You don't ring nbn first, you ring your provider and if you are lucky she speaks Australian.
Unluckily for her, she had to deal with me. I have this strange feeling that I've just done a deal with the crossroads demon and in ten years the Hell Hounds will be after me.
Didn't understand a word, can't work out if I'm richer or poorer, forgot to ask what speed but everything must be done before the nbn comes to the house. She did transfer my phone to optus from Telstra so I didn't lose the number and I will get a bill from them for the balance owing. I hope it's for the $85 a month balance which is the plan I'm on not the 50 or so mobile calls for mother, each one near enough to an hour.
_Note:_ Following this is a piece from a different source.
ML-r2SCAN, with PBEsol+U's ε∞ predicts that Zn$_3$MnTe$_4$ (space group I$\bar{4}$2m, tetragonal) has a static k value of 11.
ML-r2SCAN and r2SCAN+rVV10 gives MnSe2 (space group Pa-3) a static k value of 15.
ML-r2SCAN and HSE06 predicts that Mg$_2$AsP (space group Pnnm, orthorhombic) has a static k value of 14.
ML-r2SCAN+U and HSE06 gives Pb$_2$NiF$_6$ (space group P$\bar{3}$, trigonal) a static k value of 27.
ML-r2SCAN+rVV10 predicts that Li$_2$SrCa$_2$Si$_2$Sb$_4$Se$_2$ (space group R$\bar{3}$m, rhombohedral) has a static k value of 16.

I'll have internet and landline for $110 a month, if I'd brought the mobile phone across it would have been $20 less but I have two mobile phones in my name, pre-paid and one won't be needed at some stage so I went along with leaving things at they were until later when they bring out a better plan. She assures me they will be doing that. Now before Andrew clutches his pearls and faints on the carpet, I know I could have probably done better elsewhere if I knew what I was doing but it was bad enough trying to work with two companies let alone look at 3 or 4 others.
I was paying Telstra $85 a month for ordinary call and all other mobiles not just theirs which was a lot better than what I was paying before they offered me the plan. Mother managed to get up to $330 one month when she was sick and I couldn't get down there every day. Optusnet has been very good with fixing up the computer when it fritzed and good with the pre-paid which is why I went with them because Telstra didn't have pre-paid when I bought the first phone. Expensive back then but they had a special two for one deal and we took it. I was putting $50 on the mobile untill it ran out and $130 on the Internet until it ran out and in the last six months it seemed to be running out very fast. If you can't understand that what do you think it's like inside my brain.
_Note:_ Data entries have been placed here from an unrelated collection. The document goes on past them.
SrTiOsO6 [C2]
functional: ML-r²SCAN
conduction-band effective mass: 9 m0

tetragonal YAgS₂ [I4₁md]
functional: ML-r²SCAN
conduction-band effective mass: 0.3 m0

monoclinic ordered FrK₁.₅Na₀.₅Cl₃ [C2/m]
functional: ML-r2SCAN+rVV10
conduction-band effective mass: 0.4 m0

monoclinic K₂Cd₂Te₂Se [C2/m]
functional: ML-r2SCAN+rVV10
conduction-band effective mass: 0.25 m0

triclinic ScCrAgSbTe₃ [P1̄]
functional: ML-r²SCAN
conduction-band effective mass: 1.0 m0

monoclinic ordered Cs₁.₅K₀.₅Li₂TcO₄ [C2/m]
functional: ML-r²SCAN
conduction-band effective mass: 16 m0

CsNa2Mg2H7 [I4/mmm]
functional: ML-r2SCAN+rVV10
conduction-band effective mass: 0.5 m0

rhombohedral Ca₂Hf₇O₁₆ [R3̄]
functional: ML-r²SCAN
conduction-band effective mass: 4 m0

Properties predicted by machine learning for real and hypothetical materials (not first-principles results).

compound, symmetry, case, functional, remark, result
Nb2TaW2C5, P63/mmc, -, ML-DFT (r2SCAN), -, energy of formation -0.4 eV per atom
Au5Ag, No. 8, -, ML-DFT (r2SCAN), -, plasma frequency 8.2 eV
Ir2PO5, P-1, -, ML-r2SCAN+rVV10, -, predicted band gap 0.0 eV
amorphous Al54Ga28Ca18 oxide, -, -, ML-r2SCAN+rVV10, a learned potential made the glass, density 3.6 g/cm³
amorphous Ag58Te21Se21, -, -, ML-r2SCAN+rVV10, a learned potential made the glass, formation energy 0.0 eV/atom
Mo3ThK2O12 (011) surface, No. 14, -, ML-DFT (r2SCAN), -, ionization potential 6.8 eV
bilayer WOSe, -, -, ML-r2SCAN+rVV10, this method failed a lab check, work of separation 0.35 J/m²
double perovskite MgCa2TeO6, -, -, ML-DFT (r2SCAN), -, static permittivity 12
ScVO4, I41/amd, Mg on Sc's site, ML-r2SCAN with HSE06 band edges, further charges may be stable, transition level above valence band (0/-1) 0.8 eV
HfSiO4(100)/Ba2ZrO4(001) interface, -, -, ML-r2SCAN+rVV10, this method failed a lab check, work of separation 1.0 J/m²
Na15Cu8B16Ir24, No. 24, -, ML-r2SCAN+rVV10, -, bulk modulus 119 GPa
GaTa4C2As, No. 187, -, ML-DFT (r2SCAN), -, shear modulus 131 GPa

I'm still paying off the tree lopper's visa loan, putting $50 away each fortnight for the house insurance, $50 in the teapot for Mick the mower, hair cut next week, $35 and the bloody cat this week, $17.50 council registration and I might have to go grey, the price of hair dye is discriminating against poor people. I'll give up ice-cream rather than buy cheap rubbish. Let's not forget the two grand a year I spend on taxis getting to mother. The cat won't eat cheap rubbish, $40 a bag for special teeth kibble and it's "Madam, my preferred kitty litter is white crystals with lavender balls, I have a sensitive nose". It would be nice if the nose chipped in for the litter. And the freeloading birds are getting cut down on their grub. Direct Debits for AGL, water and Medibank extras, Rates, which I suppose will go through the roof if one more house gets sold for a million anywhere near me.
I can manage all that except for one vital thing.....knickers. I will have to bite the bullet and make my own, I have the machine, I have the soft fabric, I have the elastic and just thinking about it makes me lose the will to live. I will be tortured before I reveal what the measuring tape said about the size of my nether regions but I can't go out of the house without wearing knickers in case I fall down.
At least perving on good looking blokes is still free and half of them don't wear knickers.